A sermon preached in anticipation of a sermon series on the Apostles’ Creed. A few themes from this sermon are borrowed from Timothy Keller’s book, The Reason for God. (Sermon date: January 18, 2009)


As we continue to prepare for a sermon series on the Apostles Creed, we turn from thinking about doubt last week to thinking about dogma this morning. And as we do so the first thing to notice is that our society’s perspective on doubt and dogma, are two side of the same coin.


       If, as we said last week, doubt is in fashion,            then dogma is very much out of                                                                                                   fashion.

       If doubt is considered sophisticated,                       then dogma is considered simplistic,                                                                                                       naive.

       If doubt is thought to be responsible                       then dogma is thought to be the height of irresponsibility.



In this vein we find Christopher Hitchens, the hyper-sceptic, the evangelical atheist, saying:

“To choose dogma over doubt is to throw out the ripening vintage and to reach greedily for the Kool-Aid.”


For Christopher Hitchens, doubt is a nice bottle of California Pinot Noir,

                      while dogma is a juice pitcher full of 

                                           coloured sugar water.


Doubt and dogma are but two sides of the same coin. Our society’s doubtful attitude toward religion goes hand in hand with a refusal of religious dogma.


This week we take up the question of dogma for the same reason that we took up the question of doubt last week. We do so because the attitudes and perspectives of those who live around us have an impact on us. We don’t live in a bubble, sealed off from Canadian society. We are part of that society. We can’t expect ourselves to be immune from questions or criticism or different ways of thinking.
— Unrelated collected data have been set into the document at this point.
r2SCAN gives Bi solute at the Σ9(221)[11̄0] STGB in fcc Cu (solute coverage of one atom per 0.77 nm²) (remark: only its sign was checked against measurements) a change in Griffith work of interfacial separation per solute atom (Rice-Wang, negative if embrittling), solute at the energetically preferred site on either fracture surface of -2.49 eV and a ΔW_sep (solute at its lowest-energy fracture-surface site) of -0.52 J m-2.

First-principles data

We ran SevenNet-0 (machine-learned potential) on the PtAu(11-20) surface (R-3m) (film thickness 7.0 Å) and found that its surface energy σ is 1.42 J m⁻².
We ran PET-MAD-S 1.6 (machine-learned potential) on MgSiN2 (R-3m) and found that its ΔHf is -1.11 eV/atom.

DFT results

DFT (LDA) predicts that Na2HCl (R-3m, No. 166) (+1% (0001) biaxial strain) has a calculated energy band gap of 3.68 eV. DFT (PBE) predicts that Zn2HfSnO6 (R3, No. 146) has an enthalpy of formation of -2.04 eV atom⁻¹. r2SCAN+rVV10 predicts that WMo3O12 (Pm, No. 6) (+2.4% (001) biaxial strain, out-of-plane dimension fixed) has a wavenumber of the lowest-lying optical phonon at the Brillouin zone centre (negative if imaginary) of 37.52 cm^-1. DFT (PBEsol) gives IrCoSi2 (P21, No. 4) (-0.5% (001) biaxial strain) a volume per atom of 12.0 Å³ per atom. revPBE predicts that zinc aluminate spinel (Fd-3m, No. 227) (+3% (001) biaxial strain, out-of-plane dimension fixed) (remark: doubtful) has a hole effective mass (harmonic mean over directions) of 0.869 m₀. DFT (r2SCAN) gives Al8As7Sb (Pm, No. 6) a hole effective mass (harmonic mean over directions) of 0.329 m₀. DFT (PBEsol) gives SnHfGe2 (P-4m2) an enthalpy of formation of 0.34 eV atom⁻¹. WC gives PbZn2S2Se (P3m1) (on the lattice of HgZn2S2Se) a calculated energy band gap of 0.73 eV. DFT (r2SCAN) gives TiWRu2 (P4/mmm, No. 123) (-4.5% (001) biaxial strain, out-of-plane dimension fixed) an average DOS within approximately ±0.2 eV of the Fermi level of 0.600 states/eV per atom, a mean magnitude of the group velocity on the Fermi surface of 5.563 10⁵ m/s, a strain energy of 131.5 meV per atom and an average in-plane stress (tensile positive) of -34.77 GPa. DFT (PBE) gives CsTlF3 (Fm-3m, No. 225) a lattice parameter along the a axis of 9.735 angstrom, a D_calc of 5.677 g cm⁻³, an average nearest-neighbor distance ⟨dNN⟩ of 2.499 angstrom, a distance from fluorine to the closest atom in its first coordination shell of 2.204 angstrom and a longest F bond length in the first coordination shell of 2.204 angstrom. In the lab, it shows a = 9.545 Å (synchrotron powder XRD). WC predicts that SnGeSi (Imma) has a calculated energy band gap of 0.00 eV. DFT (PBE) predicts that La2MnAlO6 (P4/mmm) (at 12 GPa) has a lattice parameter along the a axis of 3.791 angstrom, a unit-cell parameter c of 7.527 angstrom, a D_calc of 6.995 g cm⁻³, an average nearest-neighbor distance ⟨dNN⟩ of 2.034 angstrom, a distance from aluminum to the closest atom in its first coordination shell of 1.842 angstrom and a longest Al bond length in the first coordination shell of 1.896 angstrom. RPBE predicts that SrCaTiMnO6 (Pmmm, No. 47) has a largest atomic spin magnetic moment of 2.595 Bohr magnetons. DFT (PBE) predicts that nickeline (NiAs) (P63/mmc) has a volume per atom of 14.5 Å³ per atom. In the lab, it shows a volume of 14.07 Å³/atom (diffraction). DFT (PBEsol) predicts that GeTi5C5Sn (Cm) has a mean first-shell distance ⟨R⟩ for the Ti site of 2.170 angstrom. PBE+D3(BJ) predicts that Ga5Sb4As (R3m) has an enthalpy of formation of -0.14 eV atom⁻¹.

DFT results

We ran PBEsol+D3(BJ) on I substituting for Te in Na3TeF (space group Pm-3m) (1 in 8) and found that its calculated widest gap near the Fermi level is 2.187 eV and its calculated gap between filled and empty levels is 0.000 eV. We ran hybrid DFT (HSE06) on CuHg2InS4 (space group Pmn21) and found that its calculated widest gap near the Fermi level is 0.728 eV and its calculated gap between filled and empty levels is 0.728 eV. When Y substituting for Sr (Y_Sr) in strontium vanadium oxide (SrV2O5) (space group P21/m) (on 1 of 4 sublattice sites) is calculated with r2SCAN0, the calculated widest gap near the Fermi level is 2.564 eV and the calculated gap between filled and empty levels is 0.000 eV. When Ru substituting for Ti (RuTi) in beta-TiAl2O5 (space group Cmcm) (Ru doping level: 16.7%) is calculated with hybrid DFT (HSE06), the calculated widest gap near the Fermi level is 2.252 eV, the calculated gap between filled and empty levels is 2.252 eV and the net spin moment of the cell is 2 μB. When pinchite (Hg5O4Cl2) is calculated with hybrid DFT (HSE06), the calculated widest gap near the Fermi level is 1.447 eV and the calculated gap between filled and empty levels is 1.447 eV. We ran r2SCAN+D3(BJ) on B substituting for C (BC) in ZnBaCO3F2 (space group P63/m) (B doping level: 25%) and found that its calculated widest gap near the Fermi level is 5.415 eV and its calculated gap between filled and empty levels is 0.224 eV. When Ti substituting for Zr in Ruddlesden-Popper Ba2ZrO4 (space group I4/mmm) (1 in 5) is calculated with hybrid DFT (HSE06), the calculated widest gap near the Fermi level is 4.219 eV and the calculated gap between filled and empty levels is 4.219 eV. We ran rVV10 on a neutral Ga vacancy (site 2 of 5) in Ga5Al3As6Sb2 (space group Pm) (32-atom cell) and found that its calculated widest gap near the Fermi level is 0.285 eV and its calculated gap between filled and empty levels is 0.000 eV. When zirconium niobium oxide (ZrNb3O6) (space group R-3) is calculated with DD-RSH-CAM, the calculated widest gap near the Fermi level is 2.323 eV and the calculated gap between filled and empty levels is 2.323 eV. When ZnCdSSe (space group Pmm2) is calculated with DFT-PBEsol, the calculated widest gap near the Fermi level is 0.962 eV and the calculated gap between filled and empty levels is 0.962 eV. Experimentally, Cd0.5Zn0.5S0.5Se0.5 (wurtzite, P63mc) has a band gap of 2.45 eV (film, 300 K, optical transmission). We ran hybrid DFT (HSE06) on neutral antisite Sb on the In sublattice (SbIn) in Ga2InP2Sb (space group Cm) (calculated in a cell of 36 atoms) and found that its calculated widest gap near the Fermi level is 0.611 eV and its calculated gap between filled and empty levels is 0.611 eV. When LuSBr (space group Pmmn) is calculated with DFT-PBEsol, the calculated widest gap near the Fermi level is 2.576 eV and the calculated gap between filled and empty levels is 2.576 eV.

[GFN1-xTB (tight binding)] GaP (R-3m): K0 = 59 GPa [measured: GaP (F-43m): bulk modulus = 89.3 GPa]
[DFT (PBEsol)] WHf2SiO8 (Pm), at 3 GPa: volume = 10.8 Å³ per atom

When it comes to the specific question of dogma, our society often sends the message that those who hold to religious dogma are out of fashion, are naive, or are even irresponsible. And in hearing this we very quickly begin to think that we are out of fashion, that we are naïve, that we are irresponsible. As we stand to speak the words of the Apostles’ Creed on a Sunday morning we may even feel that we are going contrary to what is acceptable.